WHAT TO PRODUCE |
When the line containing "of surface-bound Ni(C2H4)Cl" is reached, include it and end there; set down verbatim every line before it, starting at the top of the records.

::::::::

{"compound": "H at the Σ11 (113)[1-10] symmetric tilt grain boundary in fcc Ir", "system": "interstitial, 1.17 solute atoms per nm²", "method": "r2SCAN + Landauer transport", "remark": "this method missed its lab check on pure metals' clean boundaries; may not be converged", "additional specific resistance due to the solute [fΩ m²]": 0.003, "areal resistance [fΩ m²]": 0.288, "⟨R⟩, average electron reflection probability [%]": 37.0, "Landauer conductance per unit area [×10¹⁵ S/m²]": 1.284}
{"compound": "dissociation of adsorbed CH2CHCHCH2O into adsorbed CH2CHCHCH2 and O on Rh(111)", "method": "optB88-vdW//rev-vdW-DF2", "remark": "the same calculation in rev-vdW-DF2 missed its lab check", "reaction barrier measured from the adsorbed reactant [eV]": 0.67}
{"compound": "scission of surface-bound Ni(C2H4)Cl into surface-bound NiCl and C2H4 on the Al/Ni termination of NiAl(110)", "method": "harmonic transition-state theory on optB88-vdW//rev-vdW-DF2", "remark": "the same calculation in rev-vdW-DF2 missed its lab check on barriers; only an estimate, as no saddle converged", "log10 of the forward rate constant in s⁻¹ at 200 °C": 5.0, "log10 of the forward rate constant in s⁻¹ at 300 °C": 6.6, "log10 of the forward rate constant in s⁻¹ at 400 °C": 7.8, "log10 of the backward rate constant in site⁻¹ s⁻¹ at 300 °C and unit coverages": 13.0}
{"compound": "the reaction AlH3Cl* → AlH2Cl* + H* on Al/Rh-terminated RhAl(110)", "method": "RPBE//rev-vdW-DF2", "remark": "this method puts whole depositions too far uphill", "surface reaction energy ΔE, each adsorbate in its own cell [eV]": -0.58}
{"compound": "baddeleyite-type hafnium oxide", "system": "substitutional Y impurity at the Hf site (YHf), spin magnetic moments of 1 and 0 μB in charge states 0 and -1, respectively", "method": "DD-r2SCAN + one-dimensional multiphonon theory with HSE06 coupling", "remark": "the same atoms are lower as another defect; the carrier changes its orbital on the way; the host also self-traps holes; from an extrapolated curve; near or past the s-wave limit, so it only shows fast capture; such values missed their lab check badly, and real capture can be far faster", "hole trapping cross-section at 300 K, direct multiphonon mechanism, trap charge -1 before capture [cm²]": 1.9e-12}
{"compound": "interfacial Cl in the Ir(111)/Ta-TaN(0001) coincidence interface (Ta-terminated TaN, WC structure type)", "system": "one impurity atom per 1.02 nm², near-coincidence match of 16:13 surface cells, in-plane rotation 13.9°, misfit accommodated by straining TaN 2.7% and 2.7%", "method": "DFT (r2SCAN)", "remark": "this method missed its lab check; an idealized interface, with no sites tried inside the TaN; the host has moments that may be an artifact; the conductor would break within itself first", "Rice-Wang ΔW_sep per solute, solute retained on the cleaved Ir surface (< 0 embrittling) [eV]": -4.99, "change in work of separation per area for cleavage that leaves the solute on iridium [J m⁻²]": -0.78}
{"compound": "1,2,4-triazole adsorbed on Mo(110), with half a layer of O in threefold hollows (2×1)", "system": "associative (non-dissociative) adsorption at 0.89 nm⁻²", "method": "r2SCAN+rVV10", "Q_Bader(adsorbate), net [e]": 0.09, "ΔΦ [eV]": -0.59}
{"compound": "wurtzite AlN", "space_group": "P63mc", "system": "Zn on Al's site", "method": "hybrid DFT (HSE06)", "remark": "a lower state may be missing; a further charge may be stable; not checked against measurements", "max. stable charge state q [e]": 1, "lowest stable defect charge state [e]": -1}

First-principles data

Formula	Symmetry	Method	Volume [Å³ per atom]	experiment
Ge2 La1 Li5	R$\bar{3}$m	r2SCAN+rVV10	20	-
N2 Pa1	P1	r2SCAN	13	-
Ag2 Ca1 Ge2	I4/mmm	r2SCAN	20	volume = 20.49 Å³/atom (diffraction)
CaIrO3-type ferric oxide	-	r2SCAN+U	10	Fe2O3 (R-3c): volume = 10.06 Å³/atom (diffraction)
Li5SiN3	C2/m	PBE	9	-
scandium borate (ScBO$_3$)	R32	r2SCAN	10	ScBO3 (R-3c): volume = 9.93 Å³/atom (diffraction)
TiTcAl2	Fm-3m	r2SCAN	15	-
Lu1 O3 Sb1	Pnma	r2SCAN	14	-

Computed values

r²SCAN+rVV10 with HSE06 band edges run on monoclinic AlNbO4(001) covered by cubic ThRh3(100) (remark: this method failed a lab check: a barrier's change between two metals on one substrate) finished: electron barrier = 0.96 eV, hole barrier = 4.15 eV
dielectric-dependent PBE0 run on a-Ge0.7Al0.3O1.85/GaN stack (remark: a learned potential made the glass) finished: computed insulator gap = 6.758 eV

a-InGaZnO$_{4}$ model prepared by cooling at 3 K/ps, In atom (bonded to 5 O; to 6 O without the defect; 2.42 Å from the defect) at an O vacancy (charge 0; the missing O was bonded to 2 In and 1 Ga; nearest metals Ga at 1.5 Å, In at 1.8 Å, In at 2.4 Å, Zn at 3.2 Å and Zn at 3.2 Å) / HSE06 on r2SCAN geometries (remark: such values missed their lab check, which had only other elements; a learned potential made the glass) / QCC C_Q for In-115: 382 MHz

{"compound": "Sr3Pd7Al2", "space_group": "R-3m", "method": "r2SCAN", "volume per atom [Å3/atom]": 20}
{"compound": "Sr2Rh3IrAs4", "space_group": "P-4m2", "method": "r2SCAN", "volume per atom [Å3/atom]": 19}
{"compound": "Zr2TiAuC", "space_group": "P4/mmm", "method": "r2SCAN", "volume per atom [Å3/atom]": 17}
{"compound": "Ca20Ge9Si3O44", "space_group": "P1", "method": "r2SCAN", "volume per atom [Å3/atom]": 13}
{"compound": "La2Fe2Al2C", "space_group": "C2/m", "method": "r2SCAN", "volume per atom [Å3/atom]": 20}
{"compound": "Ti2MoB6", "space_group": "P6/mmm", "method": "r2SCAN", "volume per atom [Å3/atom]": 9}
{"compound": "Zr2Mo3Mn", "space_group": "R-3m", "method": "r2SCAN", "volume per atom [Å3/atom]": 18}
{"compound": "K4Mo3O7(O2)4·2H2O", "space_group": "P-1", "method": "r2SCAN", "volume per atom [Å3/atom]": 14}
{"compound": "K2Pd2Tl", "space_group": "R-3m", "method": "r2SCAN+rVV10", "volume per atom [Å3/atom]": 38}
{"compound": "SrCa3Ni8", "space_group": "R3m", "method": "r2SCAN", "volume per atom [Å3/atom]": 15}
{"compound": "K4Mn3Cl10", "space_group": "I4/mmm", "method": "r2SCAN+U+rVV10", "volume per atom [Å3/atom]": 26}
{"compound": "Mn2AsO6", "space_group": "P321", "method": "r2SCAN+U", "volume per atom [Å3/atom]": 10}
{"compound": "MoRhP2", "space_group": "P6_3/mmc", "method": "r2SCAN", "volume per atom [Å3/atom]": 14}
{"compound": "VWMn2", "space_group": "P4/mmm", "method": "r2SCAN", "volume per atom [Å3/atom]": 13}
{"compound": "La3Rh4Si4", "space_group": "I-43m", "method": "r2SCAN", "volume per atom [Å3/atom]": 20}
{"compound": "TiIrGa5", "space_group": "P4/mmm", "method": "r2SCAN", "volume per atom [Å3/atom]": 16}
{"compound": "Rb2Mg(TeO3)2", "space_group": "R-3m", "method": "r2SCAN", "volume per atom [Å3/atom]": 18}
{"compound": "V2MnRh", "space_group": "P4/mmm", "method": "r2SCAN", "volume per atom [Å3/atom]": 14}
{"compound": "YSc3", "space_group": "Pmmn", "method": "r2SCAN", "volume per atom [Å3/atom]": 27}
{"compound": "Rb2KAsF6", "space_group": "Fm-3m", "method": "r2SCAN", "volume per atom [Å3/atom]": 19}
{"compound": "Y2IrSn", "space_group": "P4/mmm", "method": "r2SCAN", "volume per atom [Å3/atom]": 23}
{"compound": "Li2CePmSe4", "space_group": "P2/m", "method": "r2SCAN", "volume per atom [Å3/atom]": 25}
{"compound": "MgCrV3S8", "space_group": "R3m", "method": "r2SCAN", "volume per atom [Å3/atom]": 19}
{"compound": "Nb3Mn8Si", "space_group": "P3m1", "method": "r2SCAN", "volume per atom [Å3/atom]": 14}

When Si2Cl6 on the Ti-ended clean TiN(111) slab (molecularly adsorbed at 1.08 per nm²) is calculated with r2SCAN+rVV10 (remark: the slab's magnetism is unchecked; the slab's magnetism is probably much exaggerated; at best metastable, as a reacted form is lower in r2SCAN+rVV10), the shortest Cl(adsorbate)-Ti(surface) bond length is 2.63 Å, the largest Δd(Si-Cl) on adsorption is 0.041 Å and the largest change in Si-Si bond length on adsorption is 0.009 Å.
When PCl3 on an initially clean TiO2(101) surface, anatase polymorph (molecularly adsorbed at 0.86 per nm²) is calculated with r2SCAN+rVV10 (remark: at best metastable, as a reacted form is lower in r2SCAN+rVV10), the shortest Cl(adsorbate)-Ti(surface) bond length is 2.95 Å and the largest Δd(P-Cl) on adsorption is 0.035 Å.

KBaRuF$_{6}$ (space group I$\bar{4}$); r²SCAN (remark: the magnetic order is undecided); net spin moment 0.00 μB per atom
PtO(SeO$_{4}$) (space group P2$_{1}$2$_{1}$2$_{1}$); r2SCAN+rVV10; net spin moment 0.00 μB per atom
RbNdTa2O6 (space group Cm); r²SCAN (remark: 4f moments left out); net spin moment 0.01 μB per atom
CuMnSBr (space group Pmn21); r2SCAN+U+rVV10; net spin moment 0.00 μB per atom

::::::::

ANSWER SECTION |
{"compound": "H at the Σ11 (113)[1-10] symmetric tilt grain boundary in fcc Ir", "system": "interstitial, 1.17 solute atoms per nm²", "method": "r2SCAN + Landauer transport", "remark": "this method missed its lab check on pure metals' clean boundaries; may not be converged", "additional specific resistance due to the solute [fΩ m²]": 0.003, "areal resistance [fΩ m²]": 0.288, "⟨R⟩, average electron reflection probability [%]": 37.0, "Landauer conductance per unit area [×10¹⁵ S/m²]": 1.284}
{"compound": "dissociation of adsorbed CH2CHCHCH2O into adsorbed CH2CHCHCH2 and O on Rh(111)", "method": "optB88-vdW//rev-vdW-DF2", "remark": "the same calculation in rev-vdW-DF2 missed its lab check", "reaction barrier measured from the adsorbed reactant [eV]": 0.67}
{"compound": "scission of surface-bound Ni(C2H4)Cl into surface-bound NiCl and C2H4 on the Al/Ni termination of NiAl(110)", "method": "harmonic transition-state theory on optB88-vdW//rev-vdW-DF2", "remark": "the same calculation in rev-vdW-DF2 missed its lab check on barriers; only an estimate, as no saddle converged", "log10 of the forward rate constant in s⁻¹ at 200 °C": 5.0, "log10 of the forward rate constant in s⁻¹ at 300 °C": 6.6, "log10 of the forward rate constant in s⁻¹ at 400 °C": 7.8, "log10 of the backward rate constant in site⁻¹ s⁻¹ at 300 °C and unit coverages": 13.0}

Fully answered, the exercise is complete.